EXCERPTED TEXT:
The Potager

The Potager

Friday, June 29, 2012

Foodie Friday - A celery substitute

I have heard it is difficult to grow celery. I have never tried it, and I probably never will. I don't use that much celery to begin with, and during the summer I have a secret substitution that grows easily.
Swiss Chard. I particularly love Bright Lights. The colors are so amazing! If you have a garden and have never grown chard, you need to try it next year. It is easy to grow and will not bolt in the heat of summer. When small the leaves are tasty in a salad and when full size it's a cut and come again vegetable.  According to June's Cooking Light magazine, a cup of cooked chard greens has six times your daily recommended intake of vitamin K, which helps with bone health. And having just had another birthday, bone health is becoming more important to me
Chard has two parts, the sweet tasty leaves and the crunchy stem. Because they cook differently, most recipes use one part or the other. Most recipes, in fact, use the green and say things like "discard the stems". What? Throw away a perfectly yummy part of a vegetable? Never.
After I use the leaves in something yummy, like White pizza topped with Garlic and Swiss Chard,
I save the stems to use within one day. There are plenty of recipes for the stems, but I also use them as a celery replacement in tuna, egg and chicken salads. Chard, like celery, is higher in sodium than most vegetables, and it is crunchy. It doesn't taste like celery (celery seems sweeter and saltier than chard to me) but when added to a salad it serves the same purpose. But more colorfully!
Simply slice and /or chop up the chard stems as you would celery for your favorite salad. Today I am making egg salad.
Do you see how beautiful they are? We could call this confetti egg salad! But we won't. It's just the color my egg salad is in the summer. Oh and this was taken before the mayo was added.
There it is, ready to eat. Yum, Yum. Next time you have chard stems left over, try using them as a celery sub. They are really good - and good for you!

WHAT YOU SHOULD DO:
Use the blog post on Swiss chard to answer these questions.
1. Which vitamin does a cup of cooked chard greens supply at six times the recommended daily intake?
2. What are the two parts of chard?
3. Which salad is the writer making on the day of the post?

SUPPLIED MATERIAL:
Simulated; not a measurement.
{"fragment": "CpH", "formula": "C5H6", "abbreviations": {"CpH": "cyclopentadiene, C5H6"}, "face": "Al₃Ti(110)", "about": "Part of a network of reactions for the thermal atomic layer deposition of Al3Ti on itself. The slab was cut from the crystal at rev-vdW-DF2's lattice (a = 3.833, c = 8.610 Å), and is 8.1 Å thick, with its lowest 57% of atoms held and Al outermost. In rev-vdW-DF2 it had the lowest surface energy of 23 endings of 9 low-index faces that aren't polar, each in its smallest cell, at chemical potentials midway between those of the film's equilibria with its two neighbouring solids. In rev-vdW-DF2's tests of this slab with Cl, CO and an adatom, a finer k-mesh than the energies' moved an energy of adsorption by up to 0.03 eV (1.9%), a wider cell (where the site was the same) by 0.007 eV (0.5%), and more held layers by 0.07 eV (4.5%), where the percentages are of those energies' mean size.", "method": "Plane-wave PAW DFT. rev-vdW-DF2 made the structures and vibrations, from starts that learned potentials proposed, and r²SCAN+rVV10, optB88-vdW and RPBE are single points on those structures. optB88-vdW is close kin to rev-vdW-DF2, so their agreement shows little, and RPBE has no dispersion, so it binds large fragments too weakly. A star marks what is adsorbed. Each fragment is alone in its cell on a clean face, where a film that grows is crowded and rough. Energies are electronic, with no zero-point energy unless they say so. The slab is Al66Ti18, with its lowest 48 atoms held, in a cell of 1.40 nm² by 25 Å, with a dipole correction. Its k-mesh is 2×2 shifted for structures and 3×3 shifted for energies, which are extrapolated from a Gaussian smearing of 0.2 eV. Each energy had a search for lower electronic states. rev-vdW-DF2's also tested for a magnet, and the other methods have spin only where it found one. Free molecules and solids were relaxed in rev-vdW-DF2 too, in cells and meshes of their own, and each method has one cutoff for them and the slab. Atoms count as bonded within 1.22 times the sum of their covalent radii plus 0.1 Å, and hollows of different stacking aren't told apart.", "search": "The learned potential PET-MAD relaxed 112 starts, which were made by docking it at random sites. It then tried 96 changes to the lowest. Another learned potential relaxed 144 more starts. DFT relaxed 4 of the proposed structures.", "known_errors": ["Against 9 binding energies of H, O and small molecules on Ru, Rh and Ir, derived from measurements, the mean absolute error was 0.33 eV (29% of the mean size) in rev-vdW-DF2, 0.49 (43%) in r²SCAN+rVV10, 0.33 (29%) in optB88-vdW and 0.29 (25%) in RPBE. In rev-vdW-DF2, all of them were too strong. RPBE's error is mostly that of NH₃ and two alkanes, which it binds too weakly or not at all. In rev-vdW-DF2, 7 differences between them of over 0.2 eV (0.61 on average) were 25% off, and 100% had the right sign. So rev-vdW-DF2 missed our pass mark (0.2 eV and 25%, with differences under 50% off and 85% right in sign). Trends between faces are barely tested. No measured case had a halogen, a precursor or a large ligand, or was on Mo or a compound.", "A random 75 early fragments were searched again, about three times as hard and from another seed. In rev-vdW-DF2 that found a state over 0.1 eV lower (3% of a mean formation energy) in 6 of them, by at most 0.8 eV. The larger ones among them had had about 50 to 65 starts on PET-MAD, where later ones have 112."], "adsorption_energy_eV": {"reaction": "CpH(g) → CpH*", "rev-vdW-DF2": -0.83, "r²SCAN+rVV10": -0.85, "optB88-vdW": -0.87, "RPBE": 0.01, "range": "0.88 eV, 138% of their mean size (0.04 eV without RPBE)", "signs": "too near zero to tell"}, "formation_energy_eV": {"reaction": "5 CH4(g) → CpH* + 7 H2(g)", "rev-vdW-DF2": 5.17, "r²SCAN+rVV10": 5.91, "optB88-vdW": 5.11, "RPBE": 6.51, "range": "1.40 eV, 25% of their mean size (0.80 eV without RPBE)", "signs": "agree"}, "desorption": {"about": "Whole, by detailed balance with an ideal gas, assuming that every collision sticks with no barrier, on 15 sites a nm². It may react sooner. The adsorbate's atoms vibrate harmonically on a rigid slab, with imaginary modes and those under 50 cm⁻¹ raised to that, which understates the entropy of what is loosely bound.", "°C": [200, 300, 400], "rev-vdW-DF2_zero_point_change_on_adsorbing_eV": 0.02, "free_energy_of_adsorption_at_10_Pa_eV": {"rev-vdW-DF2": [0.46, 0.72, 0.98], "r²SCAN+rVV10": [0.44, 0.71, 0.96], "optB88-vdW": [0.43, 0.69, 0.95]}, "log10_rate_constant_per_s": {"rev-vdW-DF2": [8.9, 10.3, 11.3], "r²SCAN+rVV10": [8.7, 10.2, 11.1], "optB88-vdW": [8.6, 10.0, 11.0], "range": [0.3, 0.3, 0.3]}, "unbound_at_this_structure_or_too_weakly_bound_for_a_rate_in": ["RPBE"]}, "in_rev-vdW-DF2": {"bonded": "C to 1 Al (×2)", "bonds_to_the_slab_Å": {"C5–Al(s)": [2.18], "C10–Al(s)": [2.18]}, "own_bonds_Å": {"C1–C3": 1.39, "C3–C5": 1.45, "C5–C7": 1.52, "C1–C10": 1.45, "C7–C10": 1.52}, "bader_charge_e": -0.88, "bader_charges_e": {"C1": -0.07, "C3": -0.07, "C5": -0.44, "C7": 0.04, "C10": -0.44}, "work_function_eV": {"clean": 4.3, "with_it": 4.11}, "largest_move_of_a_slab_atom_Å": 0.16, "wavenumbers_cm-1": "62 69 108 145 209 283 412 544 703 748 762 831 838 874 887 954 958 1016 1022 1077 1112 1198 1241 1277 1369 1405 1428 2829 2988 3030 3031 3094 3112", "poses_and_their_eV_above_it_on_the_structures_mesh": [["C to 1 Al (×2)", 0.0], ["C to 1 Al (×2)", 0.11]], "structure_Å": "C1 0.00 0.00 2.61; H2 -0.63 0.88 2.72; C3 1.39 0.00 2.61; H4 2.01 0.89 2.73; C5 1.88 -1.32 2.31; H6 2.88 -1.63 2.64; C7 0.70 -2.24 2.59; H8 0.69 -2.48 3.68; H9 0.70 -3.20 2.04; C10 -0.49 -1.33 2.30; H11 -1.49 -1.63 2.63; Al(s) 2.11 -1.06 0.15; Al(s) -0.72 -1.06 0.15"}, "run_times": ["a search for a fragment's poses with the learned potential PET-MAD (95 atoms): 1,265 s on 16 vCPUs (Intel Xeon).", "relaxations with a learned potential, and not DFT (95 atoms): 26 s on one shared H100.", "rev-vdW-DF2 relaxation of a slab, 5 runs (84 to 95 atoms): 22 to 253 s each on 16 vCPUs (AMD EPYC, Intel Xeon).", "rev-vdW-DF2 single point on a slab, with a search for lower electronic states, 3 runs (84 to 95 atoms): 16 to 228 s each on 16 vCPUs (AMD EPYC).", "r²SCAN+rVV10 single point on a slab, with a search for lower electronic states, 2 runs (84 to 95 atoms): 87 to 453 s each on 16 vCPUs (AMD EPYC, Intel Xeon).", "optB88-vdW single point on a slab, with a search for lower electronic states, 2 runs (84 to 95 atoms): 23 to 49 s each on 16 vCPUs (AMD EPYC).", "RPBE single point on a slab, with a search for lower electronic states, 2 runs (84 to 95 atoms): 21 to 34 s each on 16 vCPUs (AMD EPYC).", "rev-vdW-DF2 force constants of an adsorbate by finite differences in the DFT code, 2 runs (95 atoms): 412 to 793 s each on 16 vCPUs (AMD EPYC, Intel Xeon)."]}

OUTPUT BELOW:
1. Vitamin K
2. The sweet tasty leaves and the crunchy stem
3. Egg salad